The hypothesis so far is that the ancestor of music evolved as a form of language, and then word-based language evolved inside the music, ie like song lyrics.

But now we live in a world where music isn't a language in the normal sense (even though it still feels like it's some kind of language), and normal language used for normal communication is always words without music.

The hypothesis must account for how music ceased to be a component of language.

So, what happened?

The strongest clue, I think, comes from the hypothetical nature of the emotions expressed by music.

In the modern world, music expresses emotions about things that are hypothetical.

The hypothetical content that the musical emotion applies to can be the words of a song. It can also be the content of a film (where the music is the score), and for some people it can be their own daydreams (ie for those people identified as "maladaptive daydreamers").

For example, if I perform the song "Scarborough Fair", I am not telling my audience that I actually an ex-lover living in Scarborough, and none of my listeners understand me to be saying that I have an ex-lover living there.

What the song expresses is that, if, hypothetically, I had an ex living in Scarborough, then this is what I would say and also this is the emotion that I would feel, and which my audience would equally feel, assuming that they (the audience) have my interests strongly at heart.

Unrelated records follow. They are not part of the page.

Relaxed surfaces of CaRh2B2 (Fddd)

Miller indices refer to the conventional cell with roughly a = 5.8 Å, b = 9.2 Å, c = 10.6 Å. A slab's termination, or an adsorbate's site, needn't be the most stable one. Unless it was free, the lattice is the bulk crystal's, which may come from another functional.

A (001) slab with O added as an adsorbate (8 B, 4 Ca, 1 O and 8 Rh atoms), relaxed in RPBE with the first 14 atoms held:
21
Lattice="5.5449 0 0 -2.3121 5.0399 0 0 0 25.5472" pbc="T T F"
Rh -1.734 3.78 6.46
Ca -0.578 1.26 7.503
B 2.529 3.008 7.707
B -0.452 4.551 7.707
Rh 2.194 1.26 8.788
Rh 1.038 3.78 8.918
B 3.631 0.434 10.128
B 0.758 2.086 10.128
Ca -1.734 3.78 10.289
Rh -0.578 1.26 11.498
Rh 2.194 1.26 11.549
Ca 1.038 3.78 12.758
B 0.858 0.434 12.919
B 3.53 2.086 12.919
Rh 3.769 3.77 14.171
Rh -0.568 1.285 14.263
B 2.266 4.662 15.256
Rh 0.769 3.346 15.422
Ca 2.191 0.966 16.159
B -0.987 2.541 16.201
O 3.822 2.205 17.193

A (001) slab with O added as an adsorbate (8 B, 4 Ca, 1 O and 8 Rh atoms), relaxed in RPBE with the first 14 atoms held:
21
Lattice="5.5449 0 0 -2.3121 5.0399 0 0 0 25.5472" pbc="T T F"
Rh -1.734 3.78 6.46
Ca -0.578 1.26 7.503
B 2.529 3.008 7.707
B -0.452 4.551 7.707
Rh 2.194 1.26 8.788
Rh 1.038 3.78 8.918
B 3.631 0.434 10.128
B 0.758 2.086 10.128
Ca -1.734 3.78 10.289
Rh -0.578 1.26 11.498
Rh 2.194 1.26 11.549
Ca 1.038 3.78 12.758
B 0.858 0.434 12.919
B 3.53 2.086 12.919
Rh -1.625 3.776 14.086
Rh 4.937 1.168 14.307
B -0.359 2.777 15.407
Rh 0.73 4.332 15.636
B 2.903 4.649 15.755
Ca 2.188 1.917 16.075
O 2.578 4.119 16.927

A (001) slab (8 B, 4 Ca and 8 Rh atoms), relaxed in RPBE with the first 14 atoms held:
20
Lattice="5.5449 0 0 -2.3121 5.0399 0 0 0 25.5472" pbc="T T F"
Rh -1.734 3.78 6.46
Ca -0.578 1.26 7.503
B 2.529 3.008 7.707
B -0.452 4.551 7.707
Rh 2.194 1.26 8.788
Rh 1.038 3.78 8.918
B 3.631 0.434 10.128
B 0.758 2.086 10.128
Ca -1.734 3.78 10.289
Rh -0.578 1.26 11.498
Rh 2.194 1.26 11.549
Ca 1.038 3.78 12.758
B 0.858 0.434 12.919
B 3.53 2.086 12.919
Rh 3.81 3.78 14.133
Rh -0.576 1.26 14.259
B -0.245 3.006 15.343
B 2.322 4.555 15.345
Ca 2.193 1.265 15.547
Rh 1.034 3.788 16.59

If I did want to tell a friend of mine that I have an ex-lover living in Scarborough, I would have to use normal speech, without any music. My friend might not believe me, but they would at least interpret my speech as an actual claim about something real.

Winning Arguments

As the word-based component of language became more complex and more expressive, it would have reached a point where some things could be said using only the words, and there would be no reason to include music, because what was being said did not have any emotional component.

So sometimes language would be a mixture of music and words, where the right kind of emotions were involved, and other times the language would be words only, because the content was not emotional at all.

Some situations might arise where there was a discussion on some topic, and some of the discussion was music and words, and some of the discussion was words only.

The problem might then arise that the emotional combination of words and music would always win the argument, even though the non-emotional arguments expressed using only words were actually more persuasive, if the emotional element was left out of the discussion.

So it might happen that some of our ancestors at the time evolved a tendency to downgrade their reponse to musical content, to give the words-only content a fairer hearing.

And it might have happened that this downgrading was achieved by hypotheticalising the content of any musical speech (as opposed to, for instance, ignoring such content altogether).

As a consequence of this hypotheticalisation, music could still be used to make statements about what emotions one would feel if certain things were hypothetically true.

But, if you wanted to make a claim that something was actually true, and your listeners were hypotheticalising all musical content, then you had no choice but to make your claims using words only, and not including any music, if you wanted to be taken seriously by those listeners.

Song Lyrics

In the modern world, we tend to think of music as being one thing, and word-based language as being another thing, and songs are something you get when you put the two of them together.

But according to the hypothesis I am presenting here, words were not just "put together" with the words. Rather, what actually happened was:

Music was a thing in itself, a form of language.
Words developed as a thing, inside the music.
At some later time, the music was removed and "un-language-ified", leaving only the words.

To put it another way, it wasn't:

Words + Music = Songs with lyrics

Instead it was:

Music => Songs with lyrics => Words without music

This has implications for anyone trying to write song lyrics.

Because when you write song lyrics, you are not just writing words understood by modern humans and then adding those words to music as appreciated by modern humans.

Actually you are writing a combination of music and words, as understood by an audience of human ancestors that lived hundreds of thousands of years ago.